» WORK REQUEST:
Nothing outside the stretch is wanted. Repeat exactly the lines of the listing below from the one that contains "At the r²SCAN level, Ga3Al5As7Sb" through the one that contains "According to r²SCAN, the (100)", both ends included.

» GIVEN DATA:
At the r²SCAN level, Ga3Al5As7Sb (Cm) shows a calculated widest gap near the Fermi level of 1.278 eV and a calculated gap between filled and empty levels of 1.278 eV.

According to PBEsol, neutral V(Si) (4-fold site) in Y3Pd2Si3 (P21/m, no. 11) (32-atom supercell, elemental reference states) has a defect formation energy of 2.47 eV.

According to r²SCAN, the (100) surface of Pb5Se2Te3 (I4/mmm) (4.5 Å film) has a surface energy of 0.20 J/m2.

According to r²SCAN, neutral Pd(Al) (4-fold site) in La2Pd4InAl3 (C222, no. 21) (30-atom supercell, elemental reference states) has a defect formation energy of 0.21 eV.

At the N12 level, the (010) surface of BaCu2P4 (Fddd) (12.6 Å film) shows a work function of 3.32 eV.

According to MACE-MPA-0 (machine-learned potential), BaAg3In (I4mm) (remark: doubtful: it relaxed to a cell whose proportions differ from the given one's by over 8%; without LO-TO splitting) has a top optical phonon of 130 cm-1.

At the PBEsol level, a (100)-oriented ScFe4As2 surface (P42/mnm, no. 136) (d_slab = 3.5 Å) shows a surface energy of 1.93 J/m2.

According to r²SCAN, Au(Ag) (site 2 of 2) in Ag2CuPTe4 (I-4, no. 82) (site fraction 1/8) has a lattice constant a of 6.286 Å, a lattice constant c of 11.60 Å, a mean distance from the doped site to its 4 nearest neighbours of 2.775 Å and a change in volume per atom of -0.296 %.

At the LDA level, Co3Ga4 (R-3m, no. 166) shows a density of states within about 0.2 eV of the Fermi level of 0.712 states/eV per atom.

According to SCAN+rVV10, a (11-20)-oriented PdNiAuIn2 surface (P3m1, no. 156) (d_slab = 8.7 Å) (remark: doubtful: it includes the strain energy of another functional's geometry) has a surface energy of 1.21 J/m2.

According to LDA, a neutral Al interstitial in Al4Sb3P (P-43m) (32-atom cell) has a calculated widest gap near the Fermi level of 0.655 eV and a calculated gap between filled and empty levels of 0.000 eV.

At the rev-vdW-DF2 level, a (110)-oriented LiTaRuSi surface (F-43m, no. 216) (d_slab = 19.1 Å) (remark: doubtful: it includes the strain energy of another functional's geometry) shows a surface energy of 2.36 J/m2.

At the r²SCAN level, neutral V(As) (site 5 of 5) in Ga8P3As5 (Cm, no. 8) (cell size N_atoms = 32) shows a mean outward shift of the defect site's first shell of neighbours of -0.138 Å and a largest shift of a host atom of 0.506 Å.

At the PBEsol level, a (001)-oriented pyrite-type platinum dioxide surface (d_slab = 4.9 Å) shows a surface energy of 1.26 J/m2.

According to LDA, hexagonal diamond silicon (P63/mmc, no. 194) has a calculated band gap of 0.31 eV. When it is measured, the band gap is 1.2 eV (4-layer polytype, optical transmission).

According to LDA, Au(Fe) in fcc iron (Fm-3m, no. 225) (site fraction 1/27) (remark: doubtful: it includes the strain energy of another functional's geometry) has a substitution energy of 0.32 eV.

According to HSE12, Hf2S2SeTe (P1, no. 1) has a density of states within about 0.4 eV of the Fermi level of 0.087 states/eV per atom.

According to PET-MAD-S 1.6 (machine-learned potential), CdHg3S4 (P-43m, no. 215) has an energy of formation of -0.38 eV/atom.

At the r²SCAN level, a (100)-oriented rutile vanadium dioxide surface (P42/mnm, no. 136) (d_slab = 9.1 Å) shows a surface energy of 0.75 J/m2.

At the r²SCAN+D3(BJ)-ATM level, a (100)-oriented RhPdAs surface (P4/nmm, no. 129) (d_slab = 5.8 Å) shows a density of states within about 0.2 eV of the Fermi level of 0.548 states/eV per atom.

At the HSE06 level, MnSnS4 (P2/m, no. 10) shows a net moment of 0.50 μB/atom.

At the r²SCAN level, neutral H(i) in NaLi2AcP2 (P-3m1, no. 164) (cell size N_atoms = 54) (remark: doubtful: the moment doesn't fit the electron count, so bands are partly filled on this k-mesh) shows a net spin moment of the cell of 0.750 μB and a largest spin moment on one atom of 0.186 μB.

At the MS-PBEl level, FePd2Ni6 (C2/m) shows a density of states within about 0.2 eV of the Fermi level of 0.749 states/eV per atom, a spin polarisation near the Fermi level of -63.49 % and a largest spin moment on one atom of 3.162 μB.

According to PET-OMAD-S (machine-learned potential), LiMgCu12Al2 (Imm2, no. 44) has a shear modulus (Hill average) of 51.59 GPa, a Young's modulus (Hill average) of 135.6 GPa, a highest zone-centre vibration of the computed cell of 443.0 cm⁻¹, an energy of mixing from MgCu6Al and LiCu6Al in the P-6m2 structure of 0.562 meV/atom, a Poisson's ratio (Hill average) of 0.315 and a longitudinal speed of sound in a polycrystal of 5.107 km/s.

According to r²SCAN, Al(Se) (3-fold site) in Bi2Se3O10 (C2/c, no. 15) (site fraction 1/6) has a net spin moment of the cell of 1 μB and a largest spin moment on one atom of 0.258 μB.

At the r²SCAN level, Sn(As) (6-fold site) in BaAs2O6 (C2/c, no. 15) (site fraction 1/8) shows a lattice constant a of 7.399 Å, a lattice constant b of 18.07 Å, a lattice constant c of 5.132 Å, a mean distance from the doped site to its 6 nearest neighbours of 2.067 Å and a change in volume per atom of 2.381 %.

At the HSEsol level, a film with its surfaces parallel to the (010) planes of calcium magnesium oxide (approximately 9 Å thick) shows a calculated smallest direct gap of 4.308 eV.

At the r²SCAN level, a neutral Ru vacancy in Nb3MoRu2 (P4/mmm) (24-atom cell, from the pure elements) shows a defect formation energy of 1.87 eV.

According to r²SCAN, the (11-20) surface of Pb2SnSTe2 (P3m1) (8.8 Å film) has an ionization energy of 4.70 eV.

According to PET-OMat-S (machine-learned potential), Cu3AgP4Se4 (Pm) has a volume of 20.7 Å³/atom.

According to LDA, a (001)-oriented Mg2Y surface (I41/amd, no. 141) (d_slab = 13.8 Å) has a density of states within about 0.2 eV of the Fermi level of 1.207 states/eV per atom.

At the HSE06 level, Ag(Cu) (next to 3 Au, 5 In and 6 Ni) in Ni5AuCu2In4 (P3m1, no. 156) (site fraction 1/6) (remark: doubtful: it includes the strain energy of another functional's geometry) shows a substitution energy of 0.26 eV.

--

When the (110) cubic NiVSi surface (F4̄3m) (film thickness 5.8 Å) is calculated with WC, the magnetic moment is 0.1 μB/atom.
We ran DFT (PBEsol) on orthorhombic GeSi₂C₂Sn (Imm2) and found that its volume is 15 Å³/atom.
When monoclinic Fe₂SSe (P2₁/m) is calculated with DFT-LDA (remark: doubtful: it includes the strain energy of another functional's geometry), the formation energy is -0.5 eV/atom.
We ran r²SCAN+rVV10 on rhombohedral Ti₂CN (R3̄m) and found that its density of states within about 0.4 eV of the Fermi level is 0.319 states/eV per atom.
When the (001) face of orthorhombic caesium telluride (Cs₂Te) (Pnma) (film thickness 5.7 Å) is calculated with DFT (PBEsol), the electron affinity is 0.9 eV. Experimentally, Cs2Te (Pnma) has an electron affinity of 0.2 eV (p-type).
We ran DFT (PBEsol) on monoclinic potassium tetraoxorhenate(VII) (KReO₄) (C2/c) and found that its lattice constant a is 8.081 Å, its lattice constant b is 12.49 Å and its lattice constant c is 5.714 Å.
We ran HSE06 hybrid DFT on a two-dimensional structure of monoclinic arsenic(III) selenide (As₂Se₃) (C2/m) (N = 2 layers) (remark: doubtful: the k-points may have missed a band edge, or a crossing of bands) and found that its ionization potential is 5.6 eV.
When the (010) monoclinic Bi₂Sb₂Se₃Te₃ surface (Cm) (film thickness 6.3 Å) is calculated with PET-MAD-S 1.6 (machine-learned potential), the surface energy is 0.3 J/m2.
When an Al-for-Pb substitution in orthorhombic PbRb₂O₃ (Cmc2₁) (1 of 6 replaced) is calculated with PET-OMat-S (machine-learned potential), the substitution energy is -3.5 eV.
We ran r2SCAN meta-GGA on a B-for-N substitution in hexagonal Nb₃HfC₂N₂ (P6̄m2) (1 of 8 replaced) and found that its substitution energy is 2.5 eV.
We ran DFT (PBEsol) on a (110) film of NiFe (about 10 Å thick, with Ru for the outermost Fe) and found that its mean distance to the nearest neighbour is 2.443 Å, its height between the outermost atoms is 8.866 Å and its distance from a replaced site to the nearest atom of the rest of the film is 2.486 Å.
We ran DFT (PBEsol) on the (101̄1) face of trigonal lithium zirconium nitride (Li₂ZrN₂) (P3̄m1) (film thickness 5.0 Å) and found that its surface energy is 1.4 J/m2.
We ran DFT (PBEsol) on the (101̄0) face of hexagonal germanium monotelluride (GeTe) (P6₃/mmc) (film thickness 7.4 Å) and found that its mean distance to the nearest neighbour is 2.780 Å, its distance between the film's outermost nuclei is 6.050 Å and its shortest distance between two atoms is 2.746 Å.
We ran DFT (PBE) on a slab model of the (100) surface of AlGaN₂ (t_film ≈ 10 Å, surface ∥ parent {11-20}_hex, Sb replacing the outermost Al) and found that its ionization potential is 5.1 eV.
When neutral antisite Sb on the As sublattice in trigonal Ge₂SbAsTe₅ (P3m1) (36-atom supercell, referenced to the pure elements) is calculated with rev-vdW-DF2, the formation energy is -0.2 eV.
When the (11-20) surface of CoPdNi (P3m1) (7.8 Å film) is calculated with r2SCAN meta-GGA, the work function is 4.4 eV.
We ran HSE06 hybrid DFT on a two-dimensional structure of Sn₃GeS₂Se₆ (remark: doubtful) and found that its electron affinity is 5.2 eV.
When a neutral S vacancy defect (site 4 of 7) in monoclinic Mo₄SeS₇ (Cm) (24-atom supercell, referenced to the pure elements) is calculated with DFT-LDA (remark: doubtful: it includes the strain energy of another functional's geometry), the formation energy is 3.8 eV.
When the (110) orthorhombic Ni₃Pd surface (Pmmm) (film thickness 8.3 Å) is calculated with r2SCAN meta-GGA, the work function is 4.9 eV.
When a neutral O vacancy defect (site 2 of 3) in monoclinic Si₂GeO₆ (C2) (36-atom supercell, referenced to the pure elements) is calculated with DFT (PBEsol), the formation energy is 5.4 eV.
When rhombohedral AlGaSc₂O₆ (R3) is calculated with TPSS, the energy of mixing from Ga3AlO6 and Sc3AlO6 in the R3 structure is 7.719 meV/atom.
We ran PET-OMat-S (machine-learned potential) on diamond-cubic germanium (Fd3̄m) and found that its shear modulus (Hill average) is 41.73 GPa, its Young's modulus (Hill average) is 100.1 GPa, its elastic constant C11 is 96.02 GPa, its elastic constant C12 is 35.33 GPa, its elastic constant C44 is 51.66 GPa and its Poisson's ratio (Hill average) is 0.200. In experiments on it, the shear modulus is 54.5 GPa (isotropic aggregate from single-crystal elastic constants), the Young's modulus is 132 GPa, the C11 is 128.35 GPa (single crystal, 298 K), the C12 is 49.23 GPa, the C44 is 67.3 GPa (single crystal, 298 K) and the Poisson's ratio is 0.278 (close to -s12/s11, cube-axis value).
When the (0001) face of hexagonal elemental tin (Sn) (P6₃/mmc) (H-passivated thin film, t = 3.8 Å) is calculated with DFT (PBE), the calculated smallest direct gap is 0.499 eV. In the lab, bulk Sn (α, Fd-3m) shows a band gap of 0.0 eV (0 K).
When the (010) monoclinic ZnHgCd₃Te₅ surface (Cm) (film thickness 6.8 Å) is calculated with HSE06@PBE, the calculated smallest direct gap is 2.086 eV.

* * *

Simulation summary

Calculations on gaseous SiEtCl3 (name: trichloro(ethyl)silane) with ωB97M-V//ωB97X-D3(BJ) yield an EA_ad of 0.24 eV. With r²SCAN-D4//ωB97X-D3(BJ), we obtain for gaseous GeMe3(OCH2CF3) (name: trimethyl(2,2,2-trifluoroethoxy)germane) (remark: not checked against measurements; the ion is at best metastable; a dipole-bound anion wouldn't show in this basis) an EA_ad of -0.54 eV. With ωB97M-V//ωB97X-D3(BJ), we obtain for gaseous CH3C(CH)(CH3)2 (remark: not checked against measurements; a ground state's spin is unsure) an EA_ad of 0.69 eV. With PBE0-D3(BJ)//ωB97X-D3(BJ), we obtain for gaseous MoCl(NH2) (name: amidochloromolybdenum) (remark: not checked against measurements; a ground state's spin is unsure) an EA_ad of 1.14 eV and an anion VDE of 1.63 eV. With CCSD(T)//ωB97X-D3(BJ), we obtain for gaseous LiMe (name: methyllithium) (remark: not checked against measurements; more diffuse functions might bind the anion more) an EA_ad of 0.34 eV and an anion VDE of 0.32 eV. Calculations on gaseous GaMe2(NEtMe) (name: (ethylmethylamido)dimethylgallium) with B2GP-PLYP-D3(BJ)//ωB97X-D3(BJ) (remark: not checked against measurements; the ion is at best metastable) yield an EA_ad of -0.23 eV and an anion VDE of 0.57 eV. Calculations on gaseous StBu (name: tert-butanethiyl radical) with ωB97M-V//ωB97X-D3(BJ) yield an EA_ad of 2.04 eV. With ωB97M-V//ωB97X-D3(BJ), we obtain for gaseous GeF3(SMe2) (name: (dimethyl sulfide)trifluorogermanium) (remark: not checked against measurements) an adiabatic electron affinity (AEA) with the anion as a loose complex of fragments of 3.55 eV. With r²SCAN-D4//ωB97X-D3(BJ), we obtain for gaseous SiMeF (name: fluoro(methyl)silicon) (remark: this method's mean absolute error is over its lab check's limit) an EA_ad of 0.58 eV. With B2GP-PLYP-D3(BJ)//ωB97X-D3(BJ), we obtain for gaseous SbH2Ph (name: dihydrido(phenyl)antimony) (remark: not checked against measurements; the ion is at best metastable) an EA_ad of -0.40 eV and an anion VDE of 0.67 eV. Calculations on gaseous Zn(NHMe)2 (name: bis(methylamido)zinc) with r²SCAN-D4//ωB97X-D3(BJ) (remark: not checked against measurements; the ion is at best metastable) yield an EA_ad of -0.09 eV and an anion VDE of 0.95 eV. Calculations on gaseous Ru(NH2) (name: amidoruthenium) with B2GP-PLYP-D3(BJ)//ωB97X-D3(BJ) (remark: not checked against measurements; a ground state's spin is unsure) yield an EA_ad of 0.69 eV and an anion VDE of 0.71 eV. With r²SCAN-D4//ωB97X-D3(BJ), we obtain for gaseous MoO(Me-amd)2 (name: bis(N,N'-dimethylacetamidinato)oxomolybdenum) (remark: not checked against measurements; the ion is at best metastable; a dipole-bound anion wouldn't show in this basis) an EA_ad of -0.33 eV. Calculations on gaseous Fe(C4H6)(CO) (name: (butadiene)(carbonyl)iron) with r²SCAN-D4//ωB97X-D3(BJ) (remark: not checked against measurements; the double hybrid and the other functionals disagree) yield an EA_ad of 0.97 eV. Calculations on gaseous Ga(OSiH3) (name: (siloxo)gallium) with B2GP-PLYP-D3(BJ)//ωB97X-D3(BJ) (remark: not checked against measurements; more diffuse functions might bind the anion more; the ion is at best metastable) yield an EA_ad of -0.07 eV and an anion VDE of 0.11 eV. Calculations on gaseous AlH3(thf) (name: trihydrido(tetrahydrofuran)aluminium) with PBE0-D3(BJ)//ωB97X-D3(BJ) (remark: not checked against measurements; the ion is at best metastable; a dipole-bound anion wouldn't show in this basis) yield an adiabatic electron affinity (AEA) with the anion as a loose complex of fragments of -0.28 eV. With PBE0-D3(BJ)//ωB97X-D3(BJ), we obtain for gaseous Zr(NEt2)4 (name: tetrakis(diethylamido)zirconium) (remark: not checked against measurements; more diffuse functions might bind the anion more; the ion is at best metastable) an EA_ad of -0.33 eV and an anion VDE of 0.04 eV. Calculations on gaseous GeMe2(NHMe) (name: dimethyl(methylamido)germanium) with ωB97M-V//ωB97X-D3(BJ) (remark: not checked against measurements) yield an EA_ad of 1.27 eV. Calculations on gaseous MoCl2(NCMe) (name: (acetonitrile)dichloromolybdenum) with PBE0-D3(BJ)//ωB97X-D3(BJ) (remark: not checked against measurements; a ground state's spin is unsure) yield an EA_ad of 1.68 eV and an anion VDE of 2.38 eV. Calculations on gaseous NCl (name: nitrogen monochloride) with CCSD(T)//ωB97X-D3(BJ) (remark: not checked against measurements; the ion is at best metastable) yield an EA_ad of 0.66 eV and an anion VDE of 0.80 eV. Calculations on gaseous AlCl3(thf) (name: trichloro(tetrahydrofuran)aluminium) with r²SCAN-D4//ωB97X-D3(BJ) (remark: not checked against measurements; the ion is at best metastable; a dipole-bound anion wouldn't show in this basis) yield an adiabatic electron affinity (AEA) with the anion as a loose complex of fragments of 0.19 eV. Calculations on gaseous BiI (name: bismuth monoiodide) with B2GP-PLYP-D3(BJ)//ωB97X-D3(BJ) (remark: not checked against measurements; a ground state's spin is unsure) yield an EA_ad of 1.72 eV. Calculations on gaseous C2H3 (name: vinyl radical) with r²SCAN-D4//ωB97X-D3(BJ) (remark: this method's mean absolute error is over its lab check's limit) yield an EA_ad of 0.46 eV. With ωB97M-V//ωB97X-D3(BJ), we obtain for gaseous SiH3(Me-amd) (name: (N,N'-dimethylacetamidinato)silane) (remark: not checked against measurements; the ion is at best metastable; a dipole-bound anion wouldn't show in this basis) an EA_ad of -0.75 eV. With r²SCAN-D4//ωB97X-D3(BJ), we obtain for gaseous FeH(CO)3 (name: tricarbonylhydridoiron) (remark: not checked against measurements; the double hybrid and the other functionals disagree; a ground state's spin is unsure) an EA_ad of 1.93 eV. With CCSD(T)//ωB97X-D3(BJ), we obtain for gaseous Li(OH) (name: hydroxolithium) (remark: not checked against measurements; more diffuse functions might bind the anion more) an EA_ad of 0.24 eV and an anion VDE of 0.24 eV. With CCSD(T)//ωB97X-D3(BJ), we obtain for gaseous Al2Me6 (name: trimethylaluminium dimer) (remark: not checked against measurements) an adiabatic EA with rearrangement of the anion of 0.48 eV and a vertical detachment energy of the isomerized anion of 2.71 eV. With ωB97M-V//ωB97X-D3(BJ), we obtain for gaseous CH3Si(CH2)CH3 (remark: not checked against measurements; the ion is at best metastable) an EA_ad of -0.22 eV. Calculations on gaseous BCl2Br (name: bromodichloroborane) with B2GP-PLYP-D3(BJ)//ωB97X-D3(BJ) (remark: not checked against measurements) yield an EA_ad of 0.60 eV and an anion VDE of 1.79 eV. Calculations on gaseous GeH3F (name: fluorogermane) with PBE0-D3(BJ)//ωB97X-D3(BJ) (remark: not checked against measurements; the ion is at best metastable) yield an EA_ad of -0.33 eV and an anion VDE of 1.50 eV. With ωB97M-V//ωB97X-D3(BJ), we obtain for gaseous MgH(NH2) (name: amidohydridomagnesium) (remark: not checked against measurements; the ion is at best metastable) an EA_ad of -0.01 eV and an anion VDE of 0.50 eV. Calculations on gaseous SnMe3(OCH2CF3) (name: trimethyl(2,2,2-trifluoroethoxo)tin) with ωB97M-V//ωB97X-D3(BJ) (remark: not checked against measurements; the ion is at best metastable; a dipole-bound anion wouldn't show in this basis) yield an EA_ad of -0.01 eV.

» SOLUTION TO THIS EXERCISE:
At the r²SCAN level, Ga3Al5As7Sb (Cm) shows a calculated widest gap near the Fermi level of 1.278 eV and a calculated gap between filled and empty levels of 1.278 eV.

According to PBEsol, neutral V(Si) (4-fold site) in Y3Pd2Si3 (P21/m, no. 11) (32-atom supercell, elemental reference states) has a defect formation energy of 2.47 eV.

According to r²SCAN, the (100) surface of Pb5Se2Te3 (I4/mmm) (4.5 Å film) has a surface energy of 0.20 J/m2.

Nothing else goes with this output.